Boeing insisted, however, that all pilots know how to override the plane’s automated systems. In view of the Lion Air disaster, it would be surprising if the Ethiopian Airlines pilot was unaware of this procedure. So it’s quite possible the causes of these two crashes are unrelated.
Until there is clarity about the circumstances of the latest disaster, though, some passengers will naturally be anxious about flying on the aircraft. Airline owners of the 737 Max, which include Southwest Airlines and American Airlines Group, are monitoring the investigation closely. That the two crashes of a new model of aircraft happened so closely together will add to the sense of urgency.
Given China’s and Ethiopian Airlines’ grounding of Boeing 737 Max planes after the latest crash, there are naturally questions about whether this will now be extended to the global fleet. Such a scenario would obviously be a huge reputational blow to Boeing, which delivered more than 250 Max planes last year and is ramping up production to fulfill more than 5,000 orders. The plane is sold out until 2023.
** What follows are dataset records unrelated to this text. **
Relaxed point defects in Hf4GaN2 (Cmcm)

Each is one defect in a periodic cell, named by the atoms that it adds and removes. Nearby atoms may have rearranged, and its site needn't be the most stable one. Unless it was free, the lattice is the bulk crystal's, which may come from another functional.

P in place of one N atom (Ga10Hf40N19P), relaxed in r2SCAN:
70
Lattice="-8.3343 -5.5204 0 16.6686 0 0 0 0 11.3671" pbc="T T T"
Hf 0.004 -0.023 0.002
N -1.665 -1.469 0.696
N 1.672 -1.469 0.696
N 4.99 -1.473 0.699
N 11.686 -1.473 0.699
P 8.338 -1.399 0.704
Hf 6.577 -2.992 1.243
Hf 10.099 -2.992 1.243
Hf -3.329 -2.887 1.221
Hf 0.004 -2.892 1.213
Hf 3.336 -2.886 1.221
Ga -1.686 -4.304 2.839
Ga 1.694 -4.304 2.839
Hf 1.671 -0.872 2.85
Hf 15.004 -0.872 2.85
Ga -4.963 -4.357 2.885
Ga 4.97 -4.357 2.885
Ga 8.338 -4.329 2.863
Hf 5.022 -0.879 2.854
Hf 11.654 -0.88 2.854
Hf 8.338 -0.805 3.05
Hf -3.337 -2.883 4.474
Hf 0.004 -2.912 4.463
Hf 3.345 -2.882 4.474
Hf 6.67 -2.917 4.483
Hf 10.005 -2.917 4.483
N -1.663 -1.475 4.983
N 1.67 -1.475 4.983
N 5.009 -1.468 4.996
N 11.667 -1.468 4.996
N 8.338 -1.493 5.073
Hf -1.675 -5.516 5.718
Hf 1.682 -5.516 5.718
Hf 0.003 -0.015 5.681
Hf 3.344 -0.002 5.682
Hf 13.332 -0.002 5.682
N 6.674 -4.066 6.394
N 10.001 -4.066 6.394
N -3.333 -4.043 6.378
N 0.004 -4.036 6.39
N 3.34 -4.043 6.377
Hf -1.666 -2.612 6.897
Hf 1.674 -2.612 6.897
Hf 5.017 -2.63 6.905
Hf 8.338 -2.646 6.929
Hf 11.659 -2.63 6.905
Hf -6.639 -4.695 8.51
Hf 6.647 -4.695 8.51
Hf -3.332 -4.633 8.506
Hf 0.004 -4.613 8.522
Hf 3.339 -4.633 8.506
Ga 0.004 -1.194 8.505
Ga 3.367 -1.199 8.508
Ga 6.678 -1.162 8.516
Ga 9.997 -1.162 8.516
Ga 13.308 -1.199 8.508
Hf 8.338 -2.731 10.046
Hf -1.667 -2.581 10.13
Hf 1.675 -2.581 10.13
Hf 5.014 -2.623 10.13
Hf 11.662 -2.622 10.13
N -3.363 -4.004 10.645
N 0.004 -3.973 10.633
N 3.37 -4.004 10.645
N 6.66 -4.065 10.661
N 10.016 -4.065 10.661
Hf -1.795 -5.432 11.294
Hf 1.803 -5.432 11.294
Hf 3.325 -0.01 11.361
Hf 13.351 -0.01 11.361

Relaxed structures: La5YO9

Biaxial strain was applied to La5YO9 in the (0001) plane. Positive strain is tensile. The atoms and the rest of the lattice relaxed, so that the only stress is the imposed one.

La5YO9 (P3m1), -2.4% biaxial strain in the (0001) plane, relaxed in PBE (VASP):
{"group": "P3m1", "cell": {"a": 3.805, "c": 18.916}, "sites": [["La", "1b", "1/3", "2/3", 0.0803], ["La", "1b", "1/3", "2/3", 0.4206], ["La", "1c", "2/3", "1/3", 0.2526], ["La", "1c", "2/3", "1/3", 0.5929], ["La", "1c", "2/3", "1/3", 0.9124], ["O", "1a", 0, 0, 0.3337], ["O", "1a", 0, 0, 0.6726], ["O", "1a", 0, 0, 0.9934], ["O", "1b", "1/3", "2/3", 0.2126], ["O", "1b", "1/3", "2/3", 0.5528], ["O", "1b", "1/3", "2/3", 0.8723], ["O", "1c", "2/3", "1/3", 0.1164], ["O", "1c", "2/3", "1/3", 0.4567], ["O", "1c", "2/3", "1/3", 0.7791], ["Y", "1b", "1/3", "2/3", 0.7517]]}

La5YO9 (P3m1), -1.2% biaxial strain in the (0001) plane, relaxed in PBE (VASP):
{"group": "P3m1", "cell": {"a": 3.852, "c": 18.653}, "sites": [["La", "1b", "1/3", "2/3", 0.0806], ["La", "1b", "1/3", "2/3", 0.4208], ["La", "1c", "2/3", "1/3", 0.2526], ["La", "1c", "2/3", "1/3", 0.5929], ["La", "1c", "2/3", "1/3", 0.9124], ["O", "1a", 0, 0, 0.3336], ["O", "1a", 0, 0, 0.6724], ["O", "1a", 0, 0, 0.9933], ["O", "1b", "1/3", "2/3", 0.2131], ["O", "1b", "1/3", "2/3", 0.5534], ["O", "1b", "1/3", "2/3", 0.8727], ["O", "1c", "2/3", "1/3", 0.1159], ["O", "1c", "2/3", "1/3", 0.4562], ["O", "1c", "2/3", "1/3", 0.7785], ["Y", "1b", "1/3", "2/3", 0.7517]]}

La5YO9 (P3m1), +1.2% biaxial strain in the (0001) plane, relaxed in PBE (VASP):
{"group": "P3m1", "cell": {"a": 3.945, "c": 18.128}, "sites": [["La", "1b", "1/3", "2/3", 0.0807], ["La", "1b", "1/3", "2/3", 0.4211], ["La", "1c", "2/3", "1/3", 0.2527], ["La", "1c", "2/3", "1/3", 0.5932], ["La", "1c", "2/3", "1/3", 0.9123], ["O", "1a", 0, 0, 0.3335], ["O", "1a", 0, 0, 0.6722], ["O", "1a", 0, 0, 0.993], ["O", "1b", "1/3", "2/3", 0.2142], ["O", "1b", "1/3", "2/3", 0.5547], ["O", "1b", "1/3", "2/3", 0.8737], ["O", "1c", "2/3", "1/3", 0.115], ["O", "1c", "2/3", "1/3", 0.4552], ["O", "1c", "2/3", "1/3", 0.7772], ["Y", "1b", "1/3", "2/3", 0.7513]]}

La5YO9 (P3m1), +2.4% biaxial strain in the (0001) plane, relaxed in PBE (VASP):
{"group": "P3m1", "cell": {"a": 3.992, "c": 17.862}, "sites": [["La", "1b", "1/3", "2/3", 0.0806], ["La", "1b", "1/3", "2/3", 0.4211], ["La", "1c", "2/3", "1/3", 0.2529], ["La", "1c", "2/3", "1/3", 0.5935], ["La", "1c", "2/3", "1/3", 0.9122], ["O", "1a", 0, 0, 0.3336], ["O", "1a", 0, 0, 0.6721], ["O", "1a", 0, 0, 0.9929], ["O", "1b", "1/3", "2/3", 0.2148], ["O", "1b", "1/3", "2/3", 0.5556], ["O", "1b", "1/3", "2/3", 0.8741], ["O", "1c", "2/3", "1/3", 0.1145], ["O", "1c", "2/3", "1/3", 0.4548], ["O", "1c", "2/3", "1/3", 0.7764], ["Y", "1b", "1/3", "2/3", 0.7509]]}

La5YO9 (P3m1), +2.4% biaxial strain in the (0001) plane, other dimensions held, relaxed in PBE (VASP):
{"group": "P3m1", "cell": {"a": 3.992, "c": 18.394}, "sites": [["La", "1b", "1/3", "2/3", 0.0818], ["La", "1b", "1/3", "2/3", 0.4222], ["La", "1c", "2/3", "1/3", 0.2521], ["La", "1c", "2/3", "1/3", 0.5926], ["La", "1c", "2/3", "1/3", 0.9118], ["O", "1a", 0, 0, 0.333], ["O", "1a", 0, 0, 0.6716], ["O", "1a", 0, 0, 0.9925], ["O", "1b", "1/3", "2/3", 0.2138], ["O", "1b", "1/3", "2/3", 0.5544], ["O", "1b", "1/3", "2/3", 0.8733], ["O", "1c", "2/3", "1/3", 0.1151], ["O", "1c", "2/3", "1/3", 0.4554], ["O", "1c", "2/3", "1/3", 0.7779], ["Y", "1b", "1/3", "2/3", 0.7525]]}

The jet’s sales success is a big reason why Boeing’s shares are close to a record high and analysts expect it to generate about $US15 billion of free cash flow this year. On Monday, its shares have fallen around 6 per cent to $US352.72 in late trade.
But all of that is secondary to Sunday’s tragedy. Up until now, it was to the credit of Boeing, Airbus and the airlines that passengers could board a commercial aircraft knowing that a crash was incredibly unlikely.
While this remains the case, that there’s even a sliver of doubt about a top-selling aircraft type is a shocking development. Passengers and airlines need answers, quickly.